Helping to Adapt? NGOs Influence on the Resilience of a Cultural Landscape from Transylvania, Romania - A Comparative Analysis-
Summary
Within the recent years interest in rural cultural landscapes have been rising, given the many public benefits associated with their governance. This is prompted by a growing awareness of the human dependence on ecosystem services and the dangers posed by increasing resource consumption, pollution and urbanization. Cultural landscapes are the expression of the dynamic interaction between natural and cultural forces in the environment. In Europe, after centuries of agricultural practice, there are virtually no pristine areas left and much of biodiversity depends on the functioning of a particular type of socio-ecological systems where mutuality between human and ecosystem components is high in systems of low-intensity agriculture.
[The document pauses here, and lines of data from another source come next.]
crystal; case; functional; remark; result
SiH3OC(CF3)(CHC(CF3)(O)) adsorbed on the Ir (111) facet; -; rev-vdW-DF2; some starts fell apart, so it may be short-lived; "zero-point energy change on adsorption 0.02 eV; net Bader charge on the adsorbate -0.04 e; work function change on adsorption (one adsorbate per 1.61 nm²) -0.02 eV; highest harmonic wavenumber of the adsorbate 3136 cm-1"
Al(N(CH3)2)2(Me-amd) adsorbed on Al/Co-terminated CoAl(110); Me-amd: N,N'-dimethylacetamidinate; rev-vdW-DF2; -; "zero-point energy change on adsorption 0.06 eV; net Bader charge on the adsorbate -0.33 e; work function change on adsorption (one adsorbate per 1.6 nm²) -1.09 eV; highest harmonic wavenumber of the adsorbate 3078 cm-1"
SiClI3(ads) on HfSi(210) (Si-term., b < c < a); -; rev-vdW-DF2; "an adsorbate has partly split; a pose with a barely broken bond is lower; some starts fell apart, so it may be short-lived"; "zero-point energy change on adsorption -0.03 eV; net Bader charge on the adsorbate -1.49 e; work function change on adsorption (one adsorbate per 1.07 nm²) 0.30 eV; highest harmonic wavenumber of the adsorbate 255 cm-1"
C6H6/γ-TiAl(110) (Al-terminated); -; rev-vdW-DF2; -; "zero-point energy change on adsorption 0.02 eV; net Bader charge on the adsorbate -0.04 e; work function change on adsorption (one adsorbate per 1.37 nm²) -0.26 eV; highest harmonic wavenumber of the adsorbate 3099 cm-1"
SiH3CH2CHCH2 on the silicon-terminated PtSi(011) surface, Miller index referred to axes b < a < c; -; rev-vdW-DF2; -; "zero-point energy change on adsorption 0.04 eV; net Bader charge on the adsorbate -1.12 e; work function change on adsorption (one adsorbate per 1.58 nm²) -0.38 eV; highest harmonic wavenumber of the adsorbate 2986 cm-1"
adsorbed Al(CH3)3 on Al/Rh-terminated RhAl(110); -; rev-vdW-DF2; -; "zero-point energy change on adsorption 0.04 eV; net Bader charge on the adsorbate 0.28 e; work function change on adsorption (one adsorbate per 1.01 nm²) -0.14 eV; highest harmonic wavenumber of the adsorbate 3001 cm-1"
BCl3(ads) on Co(0001); -; rev-vdW-DF2; -; "zero-point energy change on adsorption -0.02 eV; net Bader charge on the adsorbate -0.63 e; work function change on adsorption (one adsorbate per 0.85 nm²) -0.24 eV; highest harmonic wavenumber of the adsorbate 555 cm-1"
adsorbed H2O on the Ni-terminated (100) surface of δ-Ni2Si (axis convention b < a < c); -; rev-vdW-DF2; -; "zero-point energy change on adsorption 0.08 eV; net Bader charge on the adsorbate 0.06 e; work function change on adsorption (one adsorbate per 1.05 nm²) -0.64 eV; highest harmonic wavenumber of the adsorbate 3696 cm-1"
CH3C(CH3)O(ads) on Ru(0001); -; rev-vdW-DF2; -; "zero-point energy change on adsorption 0 eV; net Bader charge on the adsorbate -0.57 e; work function change on adsorption (one adsorbate per 1.02 nm²) -0.51 eV; highest harmonic wavenumber of the adsorbate 3017 cm-1"
Ti(N(CH3)2)4 adsorbed on Si-terminated C54-TiSi2(111); -; rev-vdW-DF2; -; "zero-point energy change on adsorption 0.16 eV; net Bader charge on the adsorbate -0.59 e; work function change on adsorption (one adsorbate per 1.82 nm²) -1.10 eV; highest harmonic wavenumber of the adsorbate 3033 cm-1"
SiI3OCH(CH2N(CH3)2)(CH3) adsorbed on Ni/Si-terminated NiSi(111); -; rev-vdW-DF2; -; "zero-point energy change on adsorption 0.05 eV; net Bader charge on the adsorbate -0.14 e; work function change on adsorption (one adsorbate per 1.54 nm²) -0.59 eV; highest harmonic wavenumber of the adsorbate 3055 cm-1"
Al(CH3CH(CH2)CH3)2(acac) adsorbed on Al-terminated RuAl(100); acac: acetylacetonate; rev-vdW-DF2; -; "zero-point energy change on adsorption -0.05 eV; net Bader charge on the adsorbate -1.90 e; work function change on adsorption (one adsorbate per 1.61 nm²) 0.07 eV; highest harmonic wavenumber of the adsorbate 3049 cm-1"
CH3CHNCH3(ads) on Cu(111); -; rev-vdW-DF2; -; "zero-point energy change on adsorption 0.03 eV; net Bader charge on the adsorbate 0.03 e; work function change on adsorption (one adsorbate per 0.9 nm²) -1.36 eV; highest harmonic wavenumber of the adsorbate 3018 cm-1"
EtCpH(ads) on Mo(110); EtCpH: 1-ethylcyclopentadiene; rev-vdW-DF2; -; "zero-point energy change on adsorption -0.07 eV; net Bader charge on the adsorbate -1.04 e; work function change on adsorption (one adsorbate per 1.12 nm²) -0.83 eV; highest harmonic wavenumber of the adsorbate 3039 cm-1"
Al(N(CH3)2)F2 on the Al-terminated Al3Ti(110) surface; -; rev-vdW-DF2; -; "zero-point energy change on adsorption 0.02 eV; net Bader charge on the adsorbate -1.06 e; work function change on adsorption (one adsorbate per 1.4 nm²) 0.00 eV; highest harmonic wavenumber of the adsorbate 3000 cm-1"
Al(N(CH3)2)3/NiAl(110) (Al/Ni-terminated); -; rev-vdW-DF2; -; "zero-point energy change on adsorption 0.04 eV; net Bader charge on the adsorbate -0.28 e; work function change on adsorption (one adsorbate per 1.64 nm²) -0.68 eV; highest harmonic wavenumber of the adsorbate 3008 cm-1"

External actors work to conserve the benefits deriving from these systems of traditional agriculture that have created High Nature Value landscapes. Conducting cross-scale institutional analysis through comparative case study research, this study examines the influence of NGOs on the adaptive capacity of two rural communities located in the Saxon cultural landscape of Southern Transylvania, Romania, which is both a High Nature Value area and a Natura 2000 site. The focus is laid on the socio-cultural element considered determinant for the state of the biophysical environment. Theoretical argument is formulated on a systems-oriented literature that regards environmental governance as the institutional interface between ecological and human systems.The IAD framework was adapted to study the conservation of the Saxon cultural landscape due to its conceptual clarity and applicability to studies across various institutional levels, as it is the current case. The comparative analysis of two selected communities has identified a number of correlations between independent and outcome variables, allowing for possible causal relations to be determined.